→ **What you need to do**
Using the passage on Ryanair's downgrade, what are the answers to these questions?
1. For which airline group did Bank of America Merrill Lynch nudge up its target price?
2. Which country is specifically named where the passage speaks of European governments looking to protect their national legacy carriers?
3. What rating on Ryanair did the Merrill analysts abandon?
### Passage for review
Bank of America Merrill Lynch downgraded Ryanair to an 'underperform' rating and instead tilted its joystick towards International Consolidated Airlines Group (IAG), where it nudged up its target price.

Merrill has taken on board an additional theme of increasing protectionism to its view of the European airlines, which it sees as likely to permeate through sector share prices in the coming six months, which it specifically believes will likely cause Ryanair shares to lag their peers.

"We see increasing evidence that European governments, specifically in Germany, are looking to protect their national legacy carriers, given their significant employee catchments.

"To serve this purpose, we think regional regulators may focus their attentions on Ryanair’s pilot staffing strategies in 2017, as a means of attempting to stifle Ryanair’s market share land-grab."

Merrill analysts think this threat of regulation will see the market begin to have some doubts about Ryanair's ability to seamlessly absorb market share "in a linear, sponge-like fashion" in the coming years, and so abandoned their former 'neutral' rating on the Irish budget carrier.
######
### Supplied data
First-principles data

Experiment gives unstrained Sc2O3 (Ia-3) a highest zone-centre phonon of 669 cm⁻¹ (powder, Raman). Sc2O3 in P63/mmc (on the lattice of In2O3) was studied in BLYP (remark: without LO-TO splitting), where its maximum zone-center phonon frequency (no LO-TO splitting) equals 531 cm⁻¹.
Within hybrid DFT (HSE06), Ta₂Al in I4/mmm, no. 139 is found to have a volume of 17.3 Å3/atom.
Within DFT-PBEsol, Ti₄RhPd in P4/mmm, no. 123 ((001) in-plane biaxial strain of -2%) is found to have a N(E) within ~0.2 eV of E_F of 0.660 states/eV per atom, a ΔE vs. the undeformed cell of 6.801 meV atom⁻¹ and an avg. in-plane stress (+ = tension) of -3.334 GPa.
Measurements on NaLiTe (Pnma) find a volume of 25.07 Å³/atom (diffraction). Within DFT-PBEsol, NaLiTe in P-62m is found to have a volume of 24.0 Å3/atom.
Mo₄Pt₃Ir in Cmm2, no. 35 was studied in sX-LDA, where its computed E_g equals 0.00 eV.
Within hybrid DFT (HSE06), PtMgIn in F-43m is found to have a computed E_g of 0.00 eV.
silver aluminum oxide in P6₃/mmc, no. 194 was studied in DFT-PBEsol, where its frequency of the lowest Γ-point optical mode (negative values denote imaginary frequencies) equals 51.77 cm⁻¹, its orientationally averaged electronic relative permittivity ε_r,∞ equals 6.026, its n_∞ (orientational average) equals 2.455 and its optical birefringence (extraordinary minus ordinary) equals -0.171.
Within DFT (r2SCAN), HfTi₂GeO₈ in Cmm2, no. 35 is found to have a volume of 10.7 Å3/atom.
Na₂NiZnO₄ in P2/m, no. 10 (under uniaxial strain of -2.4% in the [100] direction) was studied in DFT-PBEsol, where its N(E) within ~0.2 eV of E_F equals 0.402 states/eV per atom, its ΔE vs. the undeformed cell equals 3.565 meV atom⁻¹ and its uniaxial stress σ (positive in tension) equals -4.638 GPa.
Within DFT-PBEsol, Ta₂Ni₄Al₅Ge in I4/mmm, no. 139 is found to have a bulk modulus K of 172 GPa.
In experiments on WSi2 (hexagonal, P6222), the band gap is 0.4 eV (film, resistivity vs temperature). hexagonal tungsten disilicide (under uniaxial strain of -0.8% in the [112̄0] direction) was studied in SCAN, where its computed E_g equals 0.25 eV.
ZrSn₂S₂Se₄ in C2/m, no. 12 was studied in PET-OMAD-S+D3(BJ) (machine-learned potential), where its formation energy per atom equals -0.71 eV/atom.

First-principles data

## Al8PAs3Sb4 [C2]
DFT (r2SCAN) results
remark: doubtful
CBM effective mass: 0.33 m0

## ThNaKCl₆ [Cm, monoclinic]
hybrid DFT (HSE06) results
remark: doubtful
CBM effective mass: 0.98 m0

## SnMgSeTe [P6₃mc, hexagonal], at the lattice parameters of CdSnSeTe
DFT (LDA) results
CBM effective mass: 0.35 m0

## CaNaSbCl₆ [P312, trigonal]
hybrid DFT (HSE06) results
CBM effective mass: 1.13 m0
######
### Supplied data
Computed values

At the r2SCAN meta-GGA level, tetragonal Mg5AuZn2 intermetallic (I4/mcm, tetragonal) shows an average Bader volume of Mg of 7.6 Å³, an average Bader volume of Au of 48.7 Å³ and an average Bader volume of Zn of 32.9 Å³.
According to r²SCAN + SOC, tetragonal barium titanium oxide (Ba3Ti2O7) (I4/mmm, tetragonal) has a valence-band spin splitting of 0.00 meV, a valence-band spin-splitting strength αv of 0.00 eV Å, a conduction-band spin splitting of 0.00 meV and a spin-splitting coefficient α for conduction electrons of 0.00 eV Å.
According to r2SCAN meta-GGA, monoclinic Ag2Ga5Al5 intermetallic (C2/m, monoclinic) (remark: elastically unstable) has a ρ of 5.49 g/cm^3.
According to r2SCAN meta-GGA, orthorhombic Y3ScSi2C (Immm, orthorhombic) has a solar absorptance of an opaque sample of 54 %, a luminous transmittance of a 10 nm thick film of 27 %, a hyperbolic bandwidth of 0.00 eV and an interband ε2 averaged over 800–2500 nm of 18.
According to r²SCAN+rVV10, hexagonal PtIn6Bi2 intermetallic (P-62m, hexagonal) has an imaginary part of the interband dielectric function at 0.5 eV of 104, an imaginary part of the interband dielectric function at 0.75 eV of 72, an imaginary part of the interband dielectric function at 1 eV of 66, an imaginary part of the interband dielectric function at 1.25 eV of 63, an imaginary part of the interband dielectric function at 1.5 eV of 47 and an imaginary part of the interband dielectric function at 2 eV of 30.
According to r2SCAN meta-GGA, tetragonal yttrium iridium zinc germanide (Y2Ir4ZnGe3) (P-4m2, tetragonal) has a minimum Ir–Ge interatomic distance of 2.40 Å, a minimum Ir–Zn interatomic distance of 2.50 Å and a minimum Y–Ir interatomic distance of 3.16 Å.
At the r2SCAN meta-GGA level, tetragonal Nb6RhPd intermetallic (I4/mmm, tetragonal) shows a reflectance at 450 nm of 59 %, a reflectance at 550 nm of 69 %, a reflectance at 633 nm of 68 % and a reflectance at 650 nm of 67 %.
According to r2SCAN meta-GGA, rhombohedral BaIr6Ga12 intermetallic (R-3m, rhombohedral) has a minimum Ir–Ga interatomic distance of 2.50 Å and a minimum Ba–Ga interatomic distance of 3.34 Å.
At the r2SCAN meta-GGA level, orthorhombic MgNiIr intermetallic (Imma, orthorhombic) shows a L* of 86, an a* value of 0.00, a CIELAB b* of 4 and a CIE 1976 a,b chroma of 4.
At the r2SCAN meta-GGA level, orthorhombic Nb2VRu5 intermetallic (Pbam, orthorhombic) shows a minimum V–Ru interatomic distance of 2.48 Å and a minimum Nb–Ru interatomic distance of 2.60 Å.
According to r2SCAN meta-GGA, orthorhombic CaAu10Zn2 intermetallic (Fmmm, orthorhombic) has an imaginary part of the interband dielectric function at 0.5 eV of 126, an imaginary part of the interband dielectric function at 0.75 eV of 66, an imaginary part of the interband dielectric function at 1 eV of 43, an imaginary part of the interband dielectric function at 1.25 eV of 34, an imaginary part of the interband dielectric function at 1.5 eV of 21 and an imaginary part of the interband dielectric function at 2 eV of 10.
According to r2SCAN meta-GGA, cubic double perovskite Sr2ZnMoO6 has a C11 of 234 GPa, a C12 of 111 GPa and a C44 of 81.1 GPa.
######
→ **Answer for the task**
1. International Consolidated Airlines Group (IAG)
2. Germany
3. 'Neutral'